Will you come out to protest in Owerri or Enugu or Umuahia or Abakiliki if either Nnia Nwodo or Sen Enyinnaya Abaribe is shot by “unknown gun men” ?

We expect much from Igbo leadership, but we have no hand in the choice of who makes that leadership. Now take this example: when the Supreme Court sacked Emeka Ihedioha as Governor, you would expect that a mass protest would erupt in Imo with support action in all of Igboland and the Igbo diaspora. But what did the Igbo people do? They talked the moon to sleep. Critics arose in support of a … cream bleaching governor to rule Imo State.

If it were the Irish, say, they would send a quiet and effective message in the night to the judges encouraging them to do the right thing. But the Igbo? They pray and wait for God, and act surprised at very obvious political turn. When in 1983 this same Buhari hauled Mbakwe, his wife Ahuikpeghe to jail, did the masses of Imo and Igbo people get out of their homes in great numbers with their own guns slung accross their shoulders to say to those who took Mbakwe, “you dare not!” Hell no! How about when Babangida tested the waters with his sack of Okom Ebitu Ukiwe. Did Igbo people rise in protest? Heck no!

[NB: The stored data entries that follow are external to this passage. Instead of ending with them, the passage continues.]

PBEsol predicts that Mn substituting for Al in NiAs-type AlAs in P63/mmc (1 in 18) has a spin polarisation near the Fermi level of 5.73 %, a total spin moment per cell of 3.252 Bohr magnetons and a maximum local spin moment of 3.223 Bohr magnetons.

HSE06 predicts that orthorhombic Fe₄PtNi (110) in #47 (4.2 Å thick) (remark: doubtful) has a spin polarisation near the Fermi level of -19.01 %.

r2SCAN+rVV10 gives a neutral V_Si center in tetragonal CaFe₂SiP in #107 (25 atoms per supercell) (remark: doubtful) a spin polarisation near the Fermi level of -19.44 % and a maximum local spin moment of 2.408 Bohr magnetons.

AM05 gives rhombohedral Ru₂Ni₂Cu₃ (11-20) in #160 (6.4 Å thick) (remark: doubtful: the smearing may have much effect on the result) a spin polarisation near the Fermi level of -8.63 % and a maximum local spin moment of 0.290 Bohr magnetons.

r2SCAN predicts that an In_Pd center (site 2 of 4) in tetragonal YV₂Pd₉ in #123 (1 in every 18 substituted) has a spin polarisation near the Fermi level of 57.46 %, a total spin moment per cell of 7.471 Bohr magnetons and a maximum local spin moment of 1.921 Bohr magnetons.

PBEsol predicts that Co8Fe4SiGe3 in Pm-3m (remark: doubtful) has a spin polarisation near the Fermi level of -55.10 %.

PBEsol predicts that a (110)-oriented film of Sn₃AsTe₂ (thickness ≈ 12 Å, indices referred to the ordered cell, Ti substituted for the outermost Sn) has a spin polarisation near the Fermi level of 77.80 % and a maximum local spin moment of 1.169 Bohr magnetons.

r2SCAN predicts that trigonal Co₃Si₂Ge in #164 has a spin polarisation near the Fermi level of -38.64 %, a G_H of 72.17 GPa, a polycrystalline Young's modulus (Hill) of 194.1 GPa, a maximum local spin moment of 0.967 Bohr magnetons, a Poisson's ratio (Voigt–Reuss–Hill average) of 0.345 and a longitudinal sound velocity v_l (polycrystalline) of 6.323 km s⁻¹.

PBEsol gives a Ga_Pt center in orthorhombic FePtPdNi₅ in #38 (1 in every 4 substituted) (remark: doubtful: the average over energy may be far from the value at the Fermi level itself, and can even change the other way) a spin polarisation near the Fermi level of -46.19 %.

vdW-DF2 gives the (110) surface of CoPdNi2 in P4/mmm (3.6 Å film) (remark: doubtful) a spin polarisation near the Fermi level of -73.55 %.

PBEsol gives tetragonal Co₂NiCu (100) in #119 (5.3 Å thick) (remark: doubtful) a spin polarisation near the Fermi level of -70.96 %.

r2SCAN gives tetragonal RhCo₂Pt (100) in #119 (5.5 Å thick) (remark: doubtful) a spin polarisation near the Fermi level of -49.18 %.

r2SCAN+rVV10 predicts that monoclinic CoPd₄ in #12 has a spin polarisation near the Fermi level of -44.32 % and a maximum local spin moment of 2.241 Bohr magnetons.

r2SCAN gives a Ba_Sr center in cubic Sr₂TiRuO₆ in #225 (1 in every 8 substituted) a spin polarisation near the Fermi level of -98.35 %, a total spin moment per cell of 8 Bohr magnetons and a maximum local spin moment of 1.244 Bohr magnetons.

r2SCAN+rVV10 predicts that tetragonal TaNbMoMn (110) in #99 (6.6 Å thick) (remark: doubtful) has a spin polarisation near the Fermi level of -27.92 %.

HSE06 predicts that a Se_P center in trigonal U₂PN₂ in #164 (1 in every 6 substituted) has a spin polarisation near the Fermi level of 93.18 %, a total spin moment per cell of 19 Bohr magnetons and a maximum local spin moment of 1.282 Bohr magnetons.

It was after the Ukiwe sack, without very strong response from the Igbo, that they began the strategic marginalization of the Igbo. They found that the Igbo were no longer politically relevant, effective. The current Igbo sons and daughters have not shown the kind of fidelity the older Igbo showed to each other. If it were in 1965, and Emeka Ofor donated whooping N460 million to the A B U Zaria for research, while Nsukka, Unizik, FUTO, MOUN lack money for their researches, the Igbo would send a quiet emissary to Mr Ofor and say, don’t you ever return to Igboland until you have given some money to Nsukka and others, too. In fact, Emeka Ofor may not have even dared.

If a people are without consequence, their leadership will be without consequence. In fact, how can you send men and women on an errand without making certain that they will return in one piece? All the people guarding your so-called Igbo leaders are all sent to them from Abuja. They are surrounded by military barracks whose provenances they cannot determine. So, you’re an Igbo leader, and you are stubborn like Mbakwe, and one day they take you out and say you had an accident. Guess what the current Igbo would do because they have not organized for effect? They will write letters to the Untied Nations and call all the forces in the world to bear witness to how we suffer in Nigeria. The world, if they pay attention, will nod their head in sympathy and say, “indeed, you suffer” and continue on their merry way. But if the Igbo provide very sophisticated protection services to their leaders, irrespective of what the federal government says, you’d have effective leasership because the Igbo too could bury you if you let them down.

Think about the Irish or the Palestinians. They don’t stand for rubbish. And if any one who leads them sells out, they have people to answer to. But not Igbo leaders. You know why? Because just as Igbo leadership is absent, Igbo people themselves are half awake because they can’t seem to organize themselves.

A people are always greater than their leaders. But today, the Igbo want leaders who are bigger than they, and from whom their destiny must be shaped. No! We must make the leaders we want. Recruit them. Train them. Support them and protect them. If they depend on us for their survival, they will give us sterling service. But if they depend on forces outside Igbo land for their political and economic survival, as well indeed as for their lives, you cannot expect their loyalty to be with the Igbo.

So, lets take some responsibility. The leaders we get reflect us too. We must somehow find the means to rebuild fidelity between the Igbo and those we send to lead the way.